While I hardly claim originality in comparing central tenets of the Koran and "Mein Kampf" (see Winnie's comment above), Greenwald didn't care for that, either. "Yes," he wrote, "there are many nasty injunctions in the Qur'an. Yes, there are calls to anti-Semitism and supremacy. But ... there are nasty parts in the foundational works of other major religions. Second, there are Qur'anic passages promoting humanity and understanding. ... If you're going to wage wholesale war on an entire religion, you'll need more than a tabulation showing that the religion's core text is, on balance, nastier than the next."
How can it be, nearly seven years after 9/11, such thin gruel is still being served as an argument? Without citing sura and verse, the first point fizzles in the absence of Jewish and Christian terrorists justifying acts of violence with references to their scriptures. As for the second point, I hereby introduce the Commentary blog to the Koranic doctrine of "abrogation," according to which Koranic passages are abrogated (canceled) by subsequently "revealed" verses that, as Ibn Warraq writes in his book "What the Koran Really Says," convey a "different or contrary meaning."

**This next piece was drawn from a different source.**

Computed values

r2SCAN on r2SCAN+rVV10 geometries run on bare, unpassivated (110) RuAl, C atom (in CH3In; bonded to 3 H and In) of reacted InMe3 (split into CH3In (on Al and Ru) and 2 × CH3 (on Al and Ru)), surface concentration Γ = 1.00 nm⁻² (remark: other products may be lower; a charge-transfer final state, so the main line may lie higher) finished: C Bader charge (core-hole state, incl. hole charge) = -1.18 e, adsorbate Bader electron gain in the core-hole state (overstates charge transfer) = 0.87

Warraq continues: "This was supposedly taught by Muhammad at Sura II.105: `Whatever verses we (i.e., God) cancel or cause you to forget, we bring a better or its like.'" While resolving the abundant contradictions to be found in the Koran, abrogation, he writes, "does pose problems for apologists of Islam, since all the passages preaching tolerance are found in Meccan (i.e., early) suras, and all the passages recommending killing, decapitating and maiming, the so-called Sword Verses, are Medinan (i.e., later)." His conclusion: "'Tolerance' has been abrogated by 'intolerance.' For example, the famous Sword verse ... at Sura IX.5, `Slay the idolators wherever you find them,' is said to have canceled 124 verses that enjoin toleration and patience." So much for Greenwald's "passages promoting humanity and understanding."
More perplexing, however, is Greenwald's assumption that a frank appraisal of the Koran is akin to waging "war on an entire religion." On the contrary, such an appraisal is simply the basis of any rational defense against the war Islam is waging on the West.